(BRIEF): Within the listing below, the lines to output run from the one containing "24. P2_1/m ZrS3(001)" through the one containing "DFT results"; copy them exactly and nothing else.

(EXERCISE INPUT):
####################

Computed values

1. Ti3O4 (I4/mmm, #139): r2SCAN meta-GGA first-step mass gain due to Cu uptake 40.8 %
2. P-31m SrSb2O6(10-11) on C2/c Nb2O5(100): r²SCAN+rVV10 with HSE06 band edges valence band step from Nb2O5 to SrSb2O6 -0.642 eV, conduction band step from Nb2O5 to SrSb2O6 0.106 eV
3. I-43d Th3Sb4(110)/P4_2/mnm SnO2(100) junction: r²SCAN+rVV10 work of separation W_sep 2.59 J/m^2, shortest interfacial contact distance 2.09 Å, interface dipole potential step ΔV -1.48 eV
4. P4/mmm TiAl(001)/P6_3/mmc SrCuAs(10-10) junction: r²SCAN+rVV10 (remark: this method failed a lab check: work of separation) work of separation W_sep 2.11 J/m^2
5. Fm-3m NaBr(100)/I4_1/amd Mg2NF(001) junction: r²SCAN+rVV10 with HSE06 band edges valence band step from Mg2NF to NaBr -1.89 eV, conduction band step from Mg2NF to NaBr -0.229 eV
6. P-4m2 AlGaAs2(100) [zincblende (110)] on R-3m BaTiF6(11-20): r²SCAN+rVV10 with HSE06 band edges valence band step from BaTiF6 to AlGaAs2 5.78 eV, conduction band step from BaTiF6 to AlGaAs2 0.890 eV
7. P2_1/m PbTi3O7(100)/I-42d CuGaS2(110) junction: r²SCAN+rVV10 with HSE06 band edges valence band step from CuGaS2 to PbTi3O7 -0.830 eV, conduction band step from CuGaS2 to PbTi3O7 0.272 eV
8. Pnma Ir3Si4(100) on Pbam PbZrO3(011): r²SCAN+rVV10 (remark: this method failed a lab check: work of separation) work of separation W_sep 2.27 J/m^2
9. β-NaFeO2-structured LiGaO2(100) covered by Ru(0001): r²SCAN+rVV10 interfacial distance 2.02 Å
10. Pnnm Ti2Se(010)/Fm-3m Cu(111) junction, fit 2: r²SCAN+rVV10 work of separation W_sep 2.61 J/m^2, shortest interfacial contact distance 2.34 Å, contact potential difference (CPD) -1.16 eV
11. P6_3/mmc MnSb(10-10)/P6_3/m Nb3Se4(10-10) junction: r²SCAN+rVV10 work of separation W_sep 1.00 J/m^2, shortest interfacial contact distance 2.74 Å, contact potential difference (CPD) 1.08 eV
12. P2_12_12_1 BaSiO3(001)/F-43m ZnS(110) junction: r²SCAN+rVV10 work of separation W_sep 0.873 J/m^2, shortest interfacial contact distance 2.01 Å, interface dipole potential step ΔV -2.33 eV
13. 2D heterostructure ZrSe3/ZrNCl: HSE06 with r²SCAN's spin-orbit shift calculated energy gap of ZrNCl 2.88 eV, calculated energy gap of ZrSe3 1.22 eV
14. I4_1/amd Sn(101)/P-62m TaN(10-10) junction, fit 2: r²SCAN+rVV10 work of separation W_sep 2.51 J/m^2, shortest interfacial contact distance 2.43 Å
15. P-3m1 Ta2C(01-11) on Fm-3m VN(100): r²SCAN+rVV10 work of separation W_sep 2.95 J/m^2, shortest interfacial contact distance 2.10 Å, contact potential difference (CPD) 0.720 eV
16. Pn-3m Ag2O(100) covered by Fm-3m ZrC(100): r²SCAN+rVV10 with HSE06 band edges (remark: this method failed a lab check: a barrier's change between two metals on one substrate) Schottky barrier Φn -0.115 eV, Schottky barrier Φp 1.14 eV
17. Pnma SrGd2O4(001) on P4mm BaTiO3(110): r²SCAN+rVV10 work of separation W_sep 1.87 J/m^2, shortest interfacial contact distance 1.95 Å, interface dipole potential step ΔV -0.394 eV
18. Pnma TcP3(100)/P4_2/mnm SnO2(110) junction: r²SCAN+rVV10 with HSE06 band edges valence band step from SnO2 to TcP3 2.71 eV, conduction band step from SnO2 to TcP3 0.807 eV
19. Zr2Ge2SbTe (P4mm, #99): r²SCAN+rVV10 net magnetization 0.0 Bohr magnetons per atom
20. Fm-3m HfN(100)/I4/m Ti4O5(100) junction, fit 3: r²SCAN+rVV10 work of separation W_sep 1.85 J/m^2, shortest interfacial contact distance 2.06 Å, contact potential difference (CPD) -0.604 eV
21. rock-salt ZrN: DFT (PBEsol) volume per atom 12 Å3/atom [measured: volume 11.99 Å³/atom (diffraction)]
22. P4_2/nmc HfO2(101)/Fd-3m Ge(111) junction, fit 2: r²SCAN+rVV10 with HSE06 band edges valence band step from Ge to HfO2 -4.17 eV, conduction band step from Ge to HfO2 1.47 eV [measured: the interface of Ge with HfO2: valence band offset 3 eV (Ge's edge is the higher, film, oxide grown by MOCVD, internal photoemission), conduction band offset 2 eV (HfO2's edge is the higher, ALD film, internal photoemission)]
23. P4_2/nmc ZrO2(101)/P-3m1 Mg3Nb6O11(10-10) junction: r²SCAN+rVV10 work of separation W_sep 2.30 J/m^2, shortest interfacial contact distance 1.97 Å, interface dipole potential step ΔV 0.0883 eV
24. P2_1/m ZrS3(001) covered by Fm-3m Cu(110): r²SCAN+rVV10 with HSE06 band edges (remark: this method failed a lab check: a barrier's change between two metals on one substrate) Schottky barrier Φn 0.529 eV, Schottky barrier Φp 1.44 eV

DFT results

With RPBE on r²SCAN+rVV10 geometries, we obtain for the TiN/Al0.67Sc0.33N/TiN stack in short circuit ((0001)-oriented wurtzite film, Ti-terminated (111) electrodes) (8 cation planes thick, ordered alloy with zigzag chains of the rarer cation, rock-salt TiN strained to fit the film, abrupt single-domain model, with 1/3 N removed for each outermost cation at its top interface, at the top electrode) (remark: the same calculation in r2SCAN+rVV10 missed its lab check; the electrode is strained by up to 5.6%; includes any change in the interface's bonding) an electron barrier change ΔΦ_n upon polarization switching (away from the electrode minus toward it) of -0.15 eV.
Calculations on the gas-phase reaction RuCp2 + SiCl(OSiH3)3 → RuCpCl + Si(OSiH3)3(cyclo[CHCHCHCHCH]) (second reactant: a molecular model of a chloride; surface modeled: silica) with PW6B95-D3(BJ)//ωB97X-D3(BJ) (remark: not checked against measurements) yield a 298 K reaction enthalpy of 262.1 kJ/mol.
Calculations on monoclinic (P21/c) ZrO2 with Y on 6.25% of the cation sites, Sc on 6.25% of the cation sites and compensating vacancies on 3.12% of the O sites (stress-free, one quasi-random Zr28Y2Sc2O62 cell) with r²SCAN+rVV10 (remark: not checked against measurements) yield a mean electronic dielectric constant of 4.72.
With LDA, we obtain for 3-layer H-phase MoTe2 with the stacking sequence AbA-BaB-AbA (stacking written from the bottom layer up, anion sites capitalized) (remark: not checked against measurements) a lattice constant set equal to that of the freestanding monolayer of 3.465 angstrom, a potential step (top vacuum minus bottom vacuum) of 0.0 mV and a P_2D (out of plane, positive upward) of 0.000 pC/m.
With HSE06-D3(BJ)//r²SCAN+rVV10 with a ωB97M-V cluster correction, we obtain for the etch step (*O)2SiF2 + CHF3(g) → (*O)SiF3 + *OCHF2 (CHF3 breaking the Si-O back bond; once the site has reacted with 1 HF) on hydroxylated (101) face of α-cristobalite (SiO2) bearing 4.9 Q³ silanols per nm² (cell area 1.63 nm²) (remark: not checked against measurements) an adsorption energy E_ads before reaction (negative = exothermic) of -0.25 eV and a reaction energy ΔE_r (product relative to isolated reactants) of 0.06 eV.
Calculations on substitutional F at the O site in a-InGaZnO with In:Ga:Zn = 10:1:1 (O site, d(O–Ga) = 1.86, 1.87 Å and d(O–Zn) = 1.97 Å in the pristine structure, E_F = E_CBM, chemical potentials from ½F2 and ½O2) with HSE06 (relaxed in HSE06) (remark: a learned potential made the glass; not checked against measurements; one site in one model) yield an energy required to form the defect in charge state +1 of -1.40 eV.
Calculations on one Kr atom in amorphous HfO2 network (at the migration bottleneck of one model cell, inside a ring containing 6 Hf and 6 O, centre 0.51 Å from the nearest atom of the guest-free glass, minimum guest–host distance 2.55 Å (Kr–Hf)) with PBE0-D3(BJ) on r²SCAN+rVV10 geometries (remark: not checked against measurements; a learned potential made the glass; bonds of the glass change; one of the path's saddles is unconfirmed, so the barrier may be too low; a lower path may be missing) yield a permeation barrier (highest point on the lowest-barrier path through the glass, relative to the free gas) of 6.32 eV and a diffusion activation energy E_D (maximum along the most favourable pathway through the glass, measured from the most stable site) of 4.20 eV.
With ωB97M-V//ωB97X-D3(BJ), we obtain for the gas-phase dissociation AlH(NHMe)⁻ → Al(NHMe) + H⁻ (remark: not checked against measurements) a D(0 K) of 1.96 eV.
Calculations on a Ga atom (neighbours O at 1.80, 1.83, 1.84 and 1.89 Å; nearest metal Zn at 2.69 Å; 7.51 Å from the defect) at an O vacancy holding one H (charge 0; as H on metal; the missing O was bonded to 1 Ga and 3 Zn; nearest metals Ga at 1.7 Å, Zn at 2.2 Å, Zn at 2.3 Å, Zn at 2.7 Å and Zn at 3.3 Å) in amorphous Ga-Zn mixed oxide with a molar Ga-to-Zn ratio of 1:5 with HSE06 on r²SCAN geometries (remark: a learned potential made the glass; it may ionize in a larger cell; this form is never the stable one in HSE06) yield an atomic s spin population ρ_s in the PAW sphere of 0.002 electrons, an atomic p spin population (PAW sphere) of 0.003 electrons and a d-orbital spin population in the atom's PAW sphere of 0.000 electrons.
With HSE06 on r²SCAN geometries, we obtain for an O atom (bonded to 3 In and 1 Zn; 3.10 Å from the defect) at an O vacancy holding one H (charge +1; as H on metal; the missing O was bonded to 3 In; nearest metals In at 2.1 Å, In at 2.1 Å, In at 2.6 Å, In at 3.3 Å and Zn at 3.5 Å) in amorphous indium gallium zinc oxide with an atomic ratio of In:Ga:Zn = 2:1:2 (remark: such values missed their lab check; a learned potential made the glass) an electric quadrupole coupling constant C_Q of the O-17 nucleus of 2.20 MHz.
Calculations on the first intermediate species in the mechanism by which OH⁻ splits the Si–N linkage of Si(OH)3–NHSi(CH3)3 (a molecular cluster model of SiCN) in water (3 further explicit waters, etchant at 1 mol/L, associative path; at this point: adduct) with B3LYP-D4/C-PCM yield a length of the Si–N bond to the leaving group of 1.759 angstrom.
Calculations on the activated complex in the gas-phase conversion of MoCl5 and Si(NH2)4 into Mo(NHSi(NH2)3)Cl4 and HCl (doublet path; second reactant: a molecular model of an amino group; surface modeled: silicon nitride) with ωB97X-V (remark: another of the model's groups binds in the highest saddle, which may lie too low) yield a magnitude of the imaginary vibrational frequency of 136 1/cm, a d(Mo–N) of the additional bond between the reactants of 2.34 angstrom, a Mayer bond order of the additional Mo–N bond between the two reactants of 0.48, a sum of Hirshfeld atomic charges Σq over the fragment from reactant 1 of -0.38 e and an α minus β electron population on the first reactant's atoms of 0.99.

####################

(SOLUTION FOR THIS PROBLEM):
24. P2_1/m ZrS3(001) covered by Fm-3m Cu(110): r²SCAN+rVV10 with HSE06 band edges (remark: this method failed a lab check: a barrier's change between two metals on one substrate) Schottky barrier Φn 0.529 eV, Schottky barrier Φp 1.44 eV

DFT results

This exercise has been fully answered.